It's going to be hard for them to say no, and if they do say no, it becomes quite obvious that they're not really interested in having a conversation.
That deals with the person who's just kind of bouncing all around. There's another type of person, and they're called the steamroller, and they're called that for a reason: because they'll just run right over you. You can't get an answer in edgewise. It's one question after another. They don't let you answer. They are certainly not interested, it seems, in what you have to say. In his book, "Tactics," to quote Greg Koukl again, he proposes 3 ways to deal with this person.
The first is simply to stop him. When this person keeps running over you in conversation, do something similar to what I just said when we were addressing keeping the conversation on topic. Ask the person for permission to finish your answer. "I know you've got another question. I want to get to that too, but would it be okay with you if I answered this one right now? Would it be okay with you if I give a more complete answer? After that I would like to hear what you have to say about it. Would that be okay with you?" It's going to be hard for them to say no, so there you go.
What if they start up again and they're interrupting you again? The second step, after "stop him" is "shame him." I don't mean this in a very rude way, but, "Well wait a second, didn't you say I could finish? I'm going to hold you to that." Say it with a smile. We need to be kind and gentle and respectful in these conversations, but it's also not too much to ask for that person to be respectful to us too. "If you'd like to talk about this type of thing," you might say, "Well, please let me answer."
That's the second thing. What if he just continues? The third step, after "stop him," "shame him," is “leave him.” This is ultimately not a fruitful conversation. In fact, conversations that turn into fights or where both people get upset are failures (practically), even if it's not your fault. We need to try and keep the conversation calm. We need to try and keep the conversation on topic, as much as it is up to us. Tactics can do that to a point, but some people are only interested in spouting off, and sadly a lot of times this happens in larger groups, so as I said, those can be an opportunity, but those can also be a liability.
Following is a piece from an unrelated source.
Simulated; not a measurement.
{"formula": "CaAl2Si2O8", "space_group": "P-1", "property": "Bader charges", "method": {"name": "r²SCAN, with Bader's analysis of the density", "program": "our DFT code", "known_error": "In our tests on over 100 crystals, our DFT code's and VASP's mean charges of an element differed by 0.01 e in the median, and by about 0.3 e at most, in perchlorates, where our DFT code's match a calculation with all the electrons."}, "notes": ["A Bader charge is not an oxidation state: in a salt it's usually smaller, and in an alloy it also counts how the atoms share the space.", "Our own script averages the atoms' charges, and gives any maximum of the density on a bond between two like atoms of a non-metal or metalloid to those atoms.", "The remaining notes are on the crystal's structure and ground state.", "A crystal with this formula and space group has been made, but this one began from another, predicted structure, and needn't have the same arrangement of atoms.", "The gap in r²SCAN is typically 20 to 30% too narrow, by our tests."], "values": {"mean_charges_e": {"Ca": 1.67, "Al": 2.58, "Si": 3.34, "O": -1.69}, "mean_basin_volumes_Å3": {"Ca": 13.1, "Al": 3.5, "Si": 2.7, "O": 18.1}}, "structure": {"cell": {"a": 7.081, "b": 7.599, "c": 7.709, "alpha": 113.82, "beta": 108.28, "gamma": 99.07}, "sites": [["Ca", "2i", 0.1025, 0.253, 0.3264], ["Al", "2i", 0.2104, 0.846, 0.1696], ["Al", "2i", 0.313, 0.581, 0.8048], ["Si", "2i", 0.2346, 0.1789, 0.8017], ["Si", "2i", 0.371, 0.7998, 0.5603], ["O", "2i", 0.0234, 0.1032, 0.8297], ["O", "2i", 0.1594, 0.7087, 0.9085], ["O", "2i", 0.2055, 0.3121, 0.6802], ["O", "2i", 0.2576, 0.9624, 0.6595], ["O", "2i", 0.2759, 0.5975, 0.5733], ["O", "2i", 0.3099, 0.7372, 0.3204], ["O", "2i", 0.3756, 0.1048, 0.3003], ["O", "2i", 0.4274, 0.3123, 0.0242]], "relaxed_in": "r²SCAN", "starting_structure": "a calculated one from the Alexandria database"}, "ground_state": {"method": "r²SCAN", "program": "our DFT code", "energy_above_hull_meV_per_atom": 19, "magnetic_order": "none"}, "notes_on_the_results": {"notes": ["The remaining notes are on the crystal's structure and ground state.", "Another structure of this formula, one from the Materials Project in space group P-3c1, lies 19 meV per atom below the crystal."]}, "run_times": {"this_property": ["Our DFT code, r²SCAN single point with Bader charges (26 atoms, 150 k-points): 24 s on 16 vCPUs (AMD EPYC)."]}}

Here's the thing. If you refuse to engage in an argument that escalates, that also speaks well of your character. That's a very simple way to commend what you have to say. It shows that you're not willing to get into a fight to prove the truthfulness of your conviction, because one of your convictions is that we shouldn't fight, that we should be respectful, that it's not worth getting into an argument about those types of things.
Think on those things. Realize that, in summary, everyone's going to be narrow. Everyone is going to be closed, including us, to a degree. We shouldn't be closed-minded where we never listen to other evidence or never countenance what someone else has to say, but nonetheless truth is a narrow type of thing, and we need to have patience with people. The second point is to have faith, have trust, in the sovereignty of God, that we must be faithful with our opportunities, and we can't understand, or even fathom, oftentimes, how God might be using what seems fruitless to us to be fruitful for his kingdom, because everyone is closed apart from his work anyways, and any conversation apart from the work of the spirit is ultimately going to be fruitless, so we must trust in God and his sovereignty.
The third point is a practical one. Keep the conversation on topic. Don't let it hop around. You're going to get more accomplished if you don't hop around. The fourth point is how to deal with steamrollers. Stop them. Ask for permission to continue. "Is it okay with you?" The second point, shame him. "You said you would let me finish. I would like to. I'd like to have this conversation go well, and then I'd like to hear from you too, but can I finish my answer?" The last point is, "leave him." It's kind of a "casting pearls before swine" type of situation.
I hope all of this together has given you more confidence as you enter into conversations, as you think about maybe some people that are difficult to talk with. You're able to get into those conversations or a little more equipped to deal with it, and you realize that hopefully you can give yourself permission to get out, if it's not going well.